This feature relies heavily on AESNI – Advanced Encryption Standard Native Instruction. This is available on all modern CPUs. There are new health checks which ensure that the KMS is still accessible, and that all the hosts in the vSAN cluster support AESNI.

A word of caution! Make sure you have your KMS protected. If you lose your keys , you lose your data. So if you are going to implement vSAN Encryption, ensure you have a good backup/restore mechanism in the event of your KMS going pop.

Local Protection in vSAN Stretched Clusters

I know this is a feature that a lot of vSAN Stretched Cluster customers have been looking for. In fact, I know of potential customers who have put off implementing vSAN stretched cluster because we did not have this feature. I’m delighted that this is now available in vSAN 6.6. In a nutshell, through policies, customers can now specify a protection level on a per site basis, as well as across sites.

There are now two protection policies; Primary level of failures to tolerate (PFTT) and Secondary level of failures to tolerate (SFTT). For stretched cluster, PFTT defines cross site protection, implemented as RAID-1. For stretched cluster, SFTT defines local site protection. SFTT can be implemented as RAID-1, RAID-5 and RAID-6. This means that even if there is a full site failure, a VM can still be protected against host or disk failure in the remaining site.

One thing to note: the witness for the cross-site protection must remain accessible, i.e. there must still be one data site and the witness site available. SFTT will not protect against the loss of a data site AND the loss of a witness.

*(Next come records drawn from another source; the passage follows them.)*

{"formula": "an isolated pair of neutral Ar and Ta atoms", "case": "lowest electronic state found, spin-unrestricted", "xc": "scalar-relativistic r2SCAN", "expectation value of S² (3.5 Å apart)": 3.79}
{"formula": "pristine AlN(10-10)", "case": "surface Al atom (bonded to 4 N, and to In of the adsorbate; 1.0 Å below the adsorbate-free surface's top heavy atom) beside intact adsorbed InMe3, coverage 1.08 per nm²", "xc": "r2SCAN on r2SCAN+rVV10 geometries", "remark": "partly dissociated, with a bond stretched by over 18%; at best metastable, as a reacted form is lower", "Bader charge of Al (ground state) [e]": 2.39, "Bader charge of Al (with the core hole, counting its charge) [e]": 2.67}
{"formula": "bare bixbyite Y2O3(111) surface", "case": "reaction Y* + Ga(CH3)3(g) → [1 Ga in Y's place]* + Y(CH3)3(g) at a top Y atom (originally bonded to 5 O), 1.94 nm² cell", "xc": "ωB97M-V//r2SCAN+rVV10", "remark": "not checked against measurements", "reaction energy of the conversion [eV]": 5.80}
{"formula": "reaction of Rh(CH2CHCH2)3 with HI to form Rh(CH2CHCH2)2I and CH3CHCH2 in the gas phase", "xc": "r2SCAN-D4//ωB97X-D3(BJ)", "remark": "the same calculation in ωB97M-V missed its lab check on transition metals' reaction enthalpies", "reaction enthalpy at 298 K [kJ/mol]": -76.0}
{"formula": "coherent epitaxial Cu film on Os(0001)", "case": "1 monolayer", "xc": "r2SCAN+rVV10", "work function [eV]": 4.71, "shortest distance from the first layer to substrate Os [Å]": 2.61, "Bader charge per atom of the first layer [e]": 0.03, "magnitude of the top layer's Hirshfeld spin moment per atom [μB]": 0.00, "top layer's d-band centre relative to the Fermi level [eV]": -2.51}
{"formula": "O vacancy next to 2 substitutional N on 2 neighboring O sites, near the interface of amorphous Al2O3 on amorphous InGaZn4O7", "case": "0.1 Å into the amorphous Al2O3 from interface 1", "xc": "r2SCAN meta-GGA", "remark": "one site in one model; a metastable level in HSE06; the defect moves or rebonds away from this site; includes a wider rearrangement of the stack; the same calculation in HSE06 missed its lab check", "transition level above valence band of amorphous InGaZn4O7 (+3/+2) [eV]": 1.14, "transition level above valence band of amorphous InGaZn4O7 (+1/0) [eV]": 0.64}
{"formula": "gas-phase reaction Lu(NMe2)3 → LuH(NMe2)2 + MeN=CH2", "xc": "transition-state theory on ωB97M-V//PBE0-D3(BJ)", "remark": "not checked against measurements; the saddle lies below the separated products", "log10 of the high-pressure rate constant in s⁻¹ (200 °C)": -0.7, "log10 of the high-pressure rate constant in s⁻¹ (300 °C)": 2.7, "log10 of the high-pressure rate constant in s⁻¹ (400 °C)": 5.2}
{"formula": "Mo3Si", "sg": "Pm-3n", "case": "Mo on Si's site paired with interstitial Si, lowest such form found", "xc": "PBEsol + dilute-defect thermodynamics", "remark": "not checked against measurements", "effective (Arrhenius) formation energy at 300 °C (stoichiometric crystal) [eV]": 7.55, "effective (Arrhenius) formation energy at 300 °C (0.2 at.% excess Mo) [eV]": 7.10, "effective (Arrhenius) formation energy at 300 °C (0.2 at.% excess Si) [eV]": 8.01}
{"formula": "GaN(10-10), with one F on each top Ga and one H on each top N", "case": "surface Ga atom (bonded to F and 3 N; 1.6 Å below the surface's top heavy atom; one of 6 alike)", "xc": "r2SCAN+rVV10", "bond length Ga-F [Å]": 1.77, "bond length Ga-N [Å]": 1.94}
{"formula": "amorphous In-Ga-Zn-O (In:Ga:Zn = 2:1:1)", "case": "Ga atom (bonded to 4 O; 2.96 Å from the defect) at interstitial H (charge -1; as a hydroxyl; nearest metals Zn at 2.5 Å, Zn at 2.6 Å, Ga at 2.7 Å, In at 2.8 Å and Ga at 3.0 Å)", "xc": "r2SCAN meta-GGA", "remark": "not checked against measurements; a learned potential made the glass; the structure isn't a minimum in HSE06; metals trap two of the electrons, and in HSE06 such forms are almost never as stable as charge +1; includes a lasting rearrangement of the glass; without the cell's charged background, about 0.2 eV higher per unit of positive charge; with the core hole its sign may differ", "initial-state Ga 1s binding-energy shift (relative to its element's mean in the defect-free film) [eV]": 0.03, "initial-state Ga 1s binding-energy shift (relative to the same atom without the defect) [eV]": 0.10}
{"formula": "N atom transfer from adsorbed CH3N to the Si-terminated (112) surface of tetragonal WSi2, leaving CH3*", "xc": "r2SCAN+rVV10//rev-vdW-DF2", "remark": "the same calculation in rev-vdW-DF2 missed its lab check", "activation barrier from the adsorbed reactant [eV]": 2.11}
{"formula": "amorphous InGaZnO4 of low density (5.24 g/cm³)", "case": "O atom (neighbours Ga at 1.83 Å (which has 4 O), Zn at 1.90 Å (3 O), In at 2.07 Å (6 O); 2.95 Å from the defect) at an O vacancy holding one H (charge -1; as H on metal; the missing O was bonded to 2 Ga and 2 Zn; nearest metals Ga at 1.8 Å, Zn at 2.5 Å, Ga at 2.9 Å, In at 3.3 Å and Zn at 3.5 Å)", "xc": "r2SCAN ΔSCF", "remark": "not checked against measurements; a learned potential made the glass; it may ionize in a larger cell; metals trap two of the electrons, and in HSE06 such forms are almost never as stable as charge +1; includes a lasting rearrangement of the glass; without the cell's charged background, about 0.2 eV higher per unit of positive charge", "core-level O 1s binding-energy shift (relative to its element's mean in the defect-free film) [eV]": -0.52}
{"formula": "methyl-functionalized amorphous SiO2 (model of SiOCH) with 2.8 Si-CH3/nm² and 1.4 OH/nm²", "case": "reaction O-[C3H9Si]* + Ta(NMe2)5 → O-Ta(NMe2)4* + [C3H9Si]NMe2 (Ta(NMe2)5 = pentakis(dimethylamido)tantalum) at a full inhibitor layer of (dimethylamino)trimethylsilane (bound by SiMe3(NMe2) + H* → SiC3H9* + C2H7N; 0.7 per nm²), 1.45 nm² cell", "xc": "ωB97M-V//r2SCAN+rVV10", "remark": "not checked against measurements; one patch of a glass that a learned potential made; the slab may have a lower form", "reaction energy (from the separated reactants to the adsorbed products) [eV]": -0.83}
{"formula": "the second transition state in the aqueous cleavage of the Ga-P bond of GaCl2(H2O)-PH2 (a cluster model of GaP) by HF", "case": "3 further explicit waters, etchant at 1 mol/L, a path on which the metal first binds the new group; at this point: H transfer", "xc": "ωB97M-V/SMD//B3LYP-D4", "Ga-P Wiberg bond order (bond to the leaving group)": 0.80, "intrinsic atomic orbital charge on the central Ga [e]": 0.89, "intrinsic atomic orbital charge on the leaving P [e]": 0.09}
{"formula": "wurtzite-structure AlN containing 12.5 at.% beryllium and 12.5 at.% hafnium relative to total cations", "case": "stress-free, one quasi-random Al36Be6Hf6N48 cell", "xc": "r2SCAN+rVV10", "mean Born effective charge of N (perpendicular to c) [e]": -2.61, "mean Born effective charge of N (along c) [e]": -2.84}
{"formula": "the reaction Ni(CH3C(CH2)CH3)Cl* → NiCl* + CH3C(CH2)CH3* on Al/Ni-terminated NiAl(110)", "xc": "r2SCAN+rVV10//rev-vdW-DF2", "remark": "this method puts whole depositions too far uphill", "reaction energy (each species adsorbed separately) [eV]": 0.87}
{"formula": "Mo(110) surface carrying 4.8 adsorbed bromine atoms per nm², with no termination before adsorption", "case": "0.84 nm² cell", "xc": "r2SCAN+rVV10", "remark": "this method missed its lab check on level shifts", "work function [eV]": 4.42, "change in work function from the unmodified surface [eV]": -0.24}
{"formula": "V_O defect in the interface region of a-Al2O3 on a-In3GaZn2O8", "case": "2.8 Å into the amorphous In3GaZn2O8 from interface 2, at a site bonded to 1 Ga + 1 In + 1 Zn", "xc": "r2SCAN meta-GGA", "remark": "one site in one model; shallow levels aren't counted; includes a wider rearrangement of the stack; a lower structure may be missing", "stable charge across the gap of amorphous In3GaZn2O8 [e]": 2}
{"formula": "bare Ru(0001)", "case": "TiCl4 adsorbed on a full inhibitor layer of acetylacetone (enol) (bound by Hacac → C5H7O2* + ½ H2; 2.5 per nm²), less one molecule per cell,, 1.57 nm² cell", "xc": "transition-state theory on r2SCAN+rVV10", "remark": "not checked against measurements; with estimated vibrations", "Arrhenius activation energy of molecular desorption (250 °C) [eV]": 1.38, "log10 of the prefactor of molecular desorption in s⁻¹ (250 °C)": 17.5, "log10 of the rate constant of molecular desorption in s⁻¹ (150 °C)": 1.1, "log10 of the rate constant of molecular desorption in s⁻¹ (250 °C)": 4.3, "log10 of the rate constant of molecular desorption in s⁻¹ (350 °C)": 6.4}
{"formula": "Pt(111) with 5.6 Cl per nm² on its terrace", "case": "etch step *PtCl3 + *Cl → PtCl4(g) (the Pt is an adatom, and takes Cl from the terrace), 1.07 nm² cell", "xc": "transition-state theory on rev-vdW-DF2//r2SCAN+rVV10", "remark": "not checked against measurements; a higher saddle may lie on the way; its electronic state is in doubt; the products lie above the transition state", "log10 of the rate constant of crossing the barrier in s⁻¹ (25 °C)": 4.1, "log10 of the rate constant of crossing the barrier in s⁻¹ (250 °C)": 7.7, "log10 of the rate constant of crossing the barrier in s⁻¹ (600 °C)": 9.7}
{"formula": "H/Si(111) at a coverage of one H on every top-layer Si atom", "case": "etch step (*Si)GeCl3 + H2O(g) → *SiH + GeCl3(OH)(g) (H2O breaking the last Ge-Si back bond), 1.15 nm² cell", "xc": "transition-state theory on RPBE//r2SCAN+rVV10", "remark": "r2SCAN+rVV10 missed its lab check on barriers", "log10 of the rate of crossing the barrier in s⁻¹ (from the gas at 1 Torr, per free site, 25 °C)": -34.5, "log10 of the rate of crossing the barrier in s⁻¹ (from the gas at 1 Torr, per free site, 250 °C)": -18.5, "log10 of the rate of crossing the barrier in s⁻¹ (from the gas at 1 Torr, per free site, 600 °C)": -9.8}
{"formula": "the reaction SiH2I* → SiH2* + I* on Cu(111)", "xc": "harmonic transition-state theory on r2SCAN+rVV10//rev-vdW-DF2", "remark": "the same calculation in rev-vdW-DF2 missed its lab check on barriers", "log10 of the forward rate constant in s⁻¹ (200 °C)": 13.0, "log10 of the forward rate constant in s⁻¹ (300 °C)": 12.9, "log10 of the forward rate constant in s⁻¹ (400 °C)": 12.8, "log10 of the backward rate constant in s⁻¹ (300 °C, per site at unit coverages)": 10.2}
{"formula": "WS2/Al2Se3 heterobilayer with polar α-In2Se3-type Al2Se3", "case": "2×2 on √3×√3 cells, rotated by 30°, the polar layer strained to fit, the polar layer's dipole away from WS2, which lies on its sixfold side", "xc": "rev-vdW-DF2 with spin-orbit coupling", "remark": "not checked against measurements", "valence band offset (WS2's edge minus the polar layer's) [eV]": 0.596, "valence band edge of WS2 relative to the vacuum below the polar layer [eV]": -3.882}
{"formula": "amorphous Al2O3 with 7.2 OH/nm²", "case": "reaction [C4H4N]* + MoO2Cl2 → Cl* + [C4H4N]MoO2Cl at a full inhibitor layer of pyrrole (bound by pyrrole + OH* → C4H4N* + H2O; 2.7 per nm²), less one molecule per cell,, 1.11 nm² cell", "xc": "rev-vdW-DF2//r2SCAN+rVV10", "remark": "not checked against measurements; one patch of a glass that a learned potential made; the slab has a lower form", "reaction energy (from the separated reactants to the adsorbed products) [eV]": 0.11, "reaction energy (from the separated reactants to the separated products) [eV]": 0.30}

One question you might ask is whether local site protection increases the amount of traffic that needs to be shipped over the inter-site link. The answer is no. We have implement a “Proxy Owner” feature now for each site. This means that instead of writing to all replicas in the remote site, we now do a single write to the Proxy Owner on the remote site, and this is then responsible for writing to all replicas on the remote site. Thus there is still only a single cross site write for multiple replicas.

Please note that this is not nested fault domains. In other words, you do not have control over where to place the components of an object on the data sites. All we guarantee is that we can protect the VM locally against a host or disk failure as before. We cannot do rack awareness at each site with this feature.

Secondary level of Failure To Tolerate only appears as a policy option when vSAN stretched cluster is enabled/configured.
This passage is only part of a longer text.